5:30am and Versailles is slammed? Dunkin is the fallback.
This Dunkin at MIA opens around 5am and closes by 7am, so it really only caters to the first wave of departures. It sits in the MIA concourses as the predictable chain option when the Cuban coffee counters have lines snaking halfway down the hall. Price tier is straight fast food coffee: expect around $3–$5 for drinks and <$10 if you grab a sandwich and hash browns.
Rating hovers at a 3 out of 5 on Google, which tracks with an airport location grinding through early‑morning traffic. Reviews call out that the main rush hits between 5–7am, with the line often stretching into the concourse. One traveler mentioned hitting Dunkin after seeing the line “out the door” at Versailles and still making their flight.

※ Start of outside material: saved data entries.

DFT-LDA run on defect chalcopyrite CoGa2S4, In-for-Co substitution (In_Co), 12.5% In finished: calculated gap between filled and empty levels = 0.000 eV
HSE06 hybrid DFT run on ordered Sn0.3125Ge0.3125Si0.375 (P1), Al-for-Sn substitution (Al_Sn) (site 1 of 5), 1 in 10 finished: calculated gap between filled and empty levels = 0.000 eV
HSE06 hybrid DFT run on cubic antiperovskite Ba3SnO, As-for-O substitution (As_O), 1 in 8 finished: calculated gap between filled and empty levels = 0.000 eV
HSE06 hybrid DFT run on Ca3TaN3 (Cmcm), neutral Ta interstitial, 28-atom cell finished: calculated gap between filled and empty levels = 0.000 eV
HSE06 hybrid DFT run on Mn3Al9Si (P63/mmc) (remark: doubtful: the moment doesn't fit the electron count, so bands are partly filled on this k-mesh) finished: calculated gap between filled and empty levels = 0.000 eV, largest spin moment on one atom = 2.505 μB
CAM-B3LYP run on ordered Cd0.5Zn0.5O (R3m), neutral vacant Zn site (Va_Zn) (site 2 of 2), 32-atom cell finished: calculated gap between filled and empty levels = 1.173 eV, net spin moment of the cell = 2 μB, largest spin moment on one atom = 0.539 μB
HSE06 hybrid DFT run on In5GaP4Sb2 (C222), neutral vacant In site (Va_In) (site 1 of 3), 24-atom cell finished: calculated gap between filled and empty levels = 0.000 eV
RS-DDH run on KZnP (P63/mmc), Sn-for-P substitution (Sn_P), 1 in 8 finished: calculated gap between filled and empty levels = 0.000 eV
PBEsol+D3 run on In3GaAl3N7 (Cm), neutral native N interstitial (N_i), 42-atom cell finished: calculated gap between filled and empty levels = 0.140 eV
r2SCAN meta-GGA run on BaVSnF6 (P1), neutral native Sn interstitial (Sn_i), 27-atom cell finished: calculated gap between filled and empty levels = 0.506 eV
DD-r²SCANH run on RaHN (I4mm), C-for-N substitution (C_N), 1 in 8 finished: calculated gap between filled and empty levels = 0.000 eV, net spin moment of the cell = 1 μB, largest spin moment on one atom = 0.428 μB
r²SCAN0 run on CsAlSe2 (Ama2), Si-for-Al substitution (Si_Al), 1 in 8 finished: calculated gap between filled and empty levels = 2.178 eV, net spin moment of the cell = 1 μB, largest spin moment on one atom = 0.201 μB
DFT (PBEsol) run on β-HgS (F-43m), O substituting for S, 12.5% O finished: calculated gap between filled and empty levels = 0.000 eV
HSE06 hybrid DFT run on ordered GaP0.5Sb0.5 (P1), neutral P-on-Ga antisite (P_Ga) (site 5 of 6), 24-atom cell finished: calculated gap between filled and empty levels = 0.000 eV
HSE06 hybrid DFT run on Al6BP7 (R3m), neutral vacant P site (Va_P) (site 4 of 7), 56-atom cell finished: calculated gap between filled and empty levels = 0.000 eV
r2SCAN meta-GGA run on PbSn2S2Se (P21), neutral Sn vacancy, 24-atom cell (remark: doubtful: the cell, or its vacuum, may be too small for this result) finished: calculated gap between filled and empty levels = 0.098 eV
HSE06 hybrid DFT run on Pb2CdSnS4 (Pmm2), neutral Sn-on-Pb antisite (site 2 of 2), 32-atom cell finished: calculated gap between filled and empty levels = 0.169 eV
DFT (PBEsol) run on ordered GaP0.125As0.75Sb0.125 (Pm) finished: calculated gap between filled and empty levels = 0.056 eV
vdW-DF2 run on Sr2Cu2ZrSe5 (C2/m), neutral vacant Cu site (Va_Cu), 30-atom cell finished: calculated gap between filled and empty levels = 0.000 eV
DFT-LDA run on HfSn2PtSe8 (P3m1) finished: calculated gap between filled and empty levels = 0.052 eV
PBEsol0 run on TaO2F (Imma), Hf-for-Ta substitution (Hf_Ta), 1 in 8 finished: calculated gap between filled and empty levels = 0.000 eV, largest spin moment on one atom = 0.202 μB
r2SCAN meta-GGA run on Sr6CSeCl6 (P4/mmm), neutral Cl vacancy (site 1 of 3), 28-atom cell (remark: doubtful: the moment doesn't fit the electron count, so bands are partly filled on this k-mesh) finished: calculated gap between filled and empty levels = 0.000 eV
TPSS run on Al6PAs4Sb (Pm), neutral vacant Al site (Va_Al) (next to 3 As and 1 Sb), 24-atom cell finished: calculated gap between filled and empty levels = 0.000 eV
B3LYP run on HgTe (P3221), Ge-for-Te substitution (Ge_Te), 8.33% Ge finished: calculated gap between filled and empty levels = 0.883 eV
HSE06 hybrid DFT run on Be6Cd2Zn4Te11Br (P3m1), far pair finished: calculated gap between filled and empty levels = 1.430 eV
DFT-LDA run on SnPtSe4 (P-3m1), neutral Sn-on-Se antisite (Sn_Se) (site 1 of 4), 48-atom cell finished: calculated gap between filled and empty levels = 0.000 eV
TASK run on CaLa2HfO6 (R3), vanadium-for-Hf substitution, 1 in 4 finished: calculated gap between filled and empty levels = 0.619 eV
DFT (PBEsol) run on Pb5SnSe6 (P-3m1), neutral vacant Pb site (Va_Pb) (site 1 of 3), 36-atom cell finished: calculated gap between filled and empty levels = 0.000 eV
rSCAN run on ordered HgSe0.125Te0.875 (Pmm2), Al-for-Hg substitution (Al_Hg) (site 1 of 6), 12.5% Al finished: calculated gap between filled and empty levels = 0.000 eV
DD-r²SCANH run on ordered InTe0.375Se0.5S0.125 (P3m1), P-for-Se substitution (P_Se) (site 3 of 4), 1 in 12 finished: calculated gap between filled and empty levels = 0.173 eV, largest spin moment on one atom = 0.308 μB
DFT-LDA run on AgCuHgGeSe4 (I-4), neutral Ag-on-Ge antisite, 32-atom cell finished: calculated gap between filled and empty levels = 0.000 eV
DFT (PBEsol) run on NaBiHf2O6 (C2/m), vanadium-for-Hf substitution, 1 in 6 finished: calculated gap between filled and empty levels = 0.989 eV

First-principles data

La2CoRhSi6 (space group Amm2) by HSE06 hybrid DFT -> polycrystalline transverse sound velocity 3.638 km/s, θ_D from elastic constants 466.2 K
BiInSe4 (space group #13) by HSE06 hybrid DFT -> softest optical mode frequency at q = 0 (negative if unstable) -29.22 cm-1
HgGa4P4Se (space group R3m) by GGA-PBEsol (remark: without LO-TO splitting) -> highest-frequency Γ mode without LO–TO splitting 369 cm-1
ZrMoS3Te (space group P3m1) by DFT-LDA -> density of states N(E) averaged over approximately E_F ± 0.2 eV 0.501 states/eV per atom
Zn4MgS3Te2 (space group #8) by HISS+SOC -> calculated bandgap energy 2.57 eV
Au2Cu2SnSb (space group I4mm), -2% biaxial strain in the (001) plane by r2SCAN meta-GGA -> V/N 18.2 Å³/atom
AlMn2B2 MAB phase, +2% (001) biaxial strain by GGA-PBEsol -> V/N 9.1 Å³/atom [measured: unstrained AlMn2B2 (Cmmm): volume = 9.35 Å³/atom (diffraction)]
In6P2As3Sb (space group #115) by r2SCAN+D3(BJ)-ATM+SOC -> ΔH_f -0.32 eV per atom
LiZrRhPb (space group F-43m) by r2SCAN meta-GGA -> V/N 17.4 Å³/atom
Nb2W2Ge3Si5 (space group #99) by r2SCAN+rVV10 -> calculated bandgap energy 0.00 eV
AlGa4As5 (space group #82) by r2SCAN meta-GGA -> a-axis lattice constant 8.964 Å, c-axis length 5.669 Å, ρ_calc 4.960 g cm⁻³, average nearest-neighbor distance ⟨d_NN⟩ 2.455 Å
wolframite TaInO4, applied [100]–[010] shear of +6.75% by HSE06+BSE -> E_b (lowest direct exciton) 0.503 eV, refractive index at λ = 589 nm from the Bethe–Salpeter equation 2.227
ZnBa2Te2F2 (space group #115) by AM05 -> electron effective mass 0.26 m_e
Cd2MgSSe2 (space group #36) by HSE06 hybrid DFT -> ΔH_f -1.01 eV per atom
Te4O4Se3S (space group #8) by HSE06+D3(BJ) -> hole effective mass (harmonic mean over directions) 0.490 m_e, highest phonon frequency at q = 0 for the cell used in the calculation 646.1 cm-1, energy of mixing ΔE_mix (reference states: TeOSe and TeOS, both in space group P21/m) 1.243 meV atom⁻¹
SnGeSi6 (space group #6) by r2SCAN meta-GGA -> mean bond length at the Ge site for 4-fold coordination 2.469 Å, mean bond length at the Sn site for 4-fold coordination 2.554 Å
AlPtHfLi (space group #216) by PET-OMAD-S (machine-learned potential) -> softest optical mode frequency at q = 0 (negative if unstable) 146.6 cm-1, mean phonon thermal conductivity κ_ph at a temperature of 300 K 11.32 W/mK, mean κ_lat of the monoisotopic crystal at room temperature 11.47 W/mK
FeInCu2Se4 (space group #121) by GGA-PBEsol -> density of states N(E) averaged over approximately E_F ± 0.2 eV 0.549 states/eV per atom, spin polarization ratio near the Fermi energy -21.47 %, largest atomic spin magnetic moment 3.107 μB
α-VSr2O4 (space group #139), +3% (001) biaxial strain by GGA-PBEsol -> density of states N(E) averaged over approximately E_F ± 0.2 eV 0.438 states/eV per atom, spin polarization ratio near the Fermi energy 84.88 %, largest atomic spin magnetic moment 0.639 μB, ΔE vs. the undeformed cell 18.50 meV atom⁻¹, direction-averaged in-plane stress σ_ip (positive for tension) 6.675 GPa
Al2Ga5P3Sb4 (space group #160), at 4.5 GPa by r2SCAN meta-GGA -> a-axis lattice constant 4.056 Å, c-axis length 69.72 Å, ρ_calc 4.929 g cm⁻³, average nearest-neighbor distance ⟨d_NN⟩ 2.434 Å, shortest Al–X distance (X in the first shell) 2.328 Å, longest Al–neighbour distance in the first coordination sphere 2.550 Å
TaW3Se4Te4 (space group #25) by r2SCAN+rVV10 -> softest optical mode frequency at q = 0 (negative if unstable) 20.27 cm-1
AlNiCoNb (space group #216), uniaxial [111] strain of +2%, laterally clamped by GGA-PBEsol -> net magnetization 0.17 μB per atom
zinc blende InSb by PET-OMat-S (machine-learned potential) -> mean phonon thermal conductivity κ_ph at a temperature of 300 K 10.77 W/mK, mean κ_lat of the monoisotopic crystal at room temperature 10.82 W/mK [measured: thermal conductivity = 16 W/(m K) (sphalerite, 300 K)]
Al2SrTe4 (space group #97), -1.5% (001) biaxial strain by r2SCAN-L -> ΔE vs. the undeformed cell 2.755 meV atom⁻¹, direction-averaged in-plane stress σ_ip (positive for tension) -0.799 GPa
ErBa2PO6 (space group #225) by r2SCAN meta-GGA -> V/N 12.8 Å³/atom
V5RuGe2 (space group P-4m2) by GGA-PBEsol -> V/N 12.9 Å³/atom
zinc-blende CdTe (space group F-43m) by PET-MAD-S 1.6 (machine-learned potential) -> mean phonon thermal conductivity κ_ph at a temperature of 300 K 5.810 W/mK, mean κ_lat of the monoisotopic crystal at room temperature 5.933 W/mK [measured: thermal conductivity = 6.3 W/(m K)]
IrKCs2Br6 (space group #225) by HSE06 hybrid DFT -> a-axis lattice constant 11.29 Å, ρ_calc 4.501 g cm⁻³, average nearest-neighbor distance ⟨d_NN⟩ 2.862 Å, mean bond length at the Cs site for 12-fold coordination 4.007 Å
Al5CuTi (space group #123) by HSE06 hybrid DFT -> C33 172.5 GPa, C44 51.50 GPa, isotropic Poisson ratio (VRH) 0.301, longitudinal sound velocity v_l (polycrystalline) 6.645 km/s, polycrystalline transverse sound velocity 3.546 km/s, θ_D from elastic constants 470.0 K
PtSn2SSe5 (space group #156), at 4 GPa by optB86b-vdW -> calculated bandgap energy 0.00 eV
VBa2S2Se2 (space group #139), at the lattice parameters of Ba2TaS2Se2 by GGA-PBEsol -> density of states N(E) averaged over approximately E_F ± 0.2 eV 0.540 states/eV per atom, spin polarization ratio near the Fermi energy 89.36 %, largest atomic spin magnetic moment 0.957 μB
SnInCu6 (space group #225) by GAM -> V/N 15.0 Å³/atom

At peak, expect a wait of 10–20 minutes, but multiple reviews say the crew moves fast and a “super long line at 5:30am” still cleared in time for boarding. Regulars in the North and Central concourses treat it as the default: same menu, same taste as any highway Dunkin, which is the entire point at that hour.
What people who fly through often do: keep it simple. In several reviews, frequent flyers say they stick to hot coffee, iced coffee, or cold brew and standard donuts or wake‑up wraps. When the line is 20 deep, that basic order is the one that comes out right and hot.
Watch out for mobile orders during the 5–7am crush. Complaints repeat the same theme: wrong items, missing donuts, or drinks made incorrectly when the ticket stack is high. Another recurring gripe is cleanliness, with mentions of sticky floors and overflowing trash cans near the seating area during peak.
Tip: if you see the line spilling into the concourse, join it and order at the counter; skip mobile ordering and stick to a simple coffee so you can be back at your North, Central, or South gate in under 15 minutes.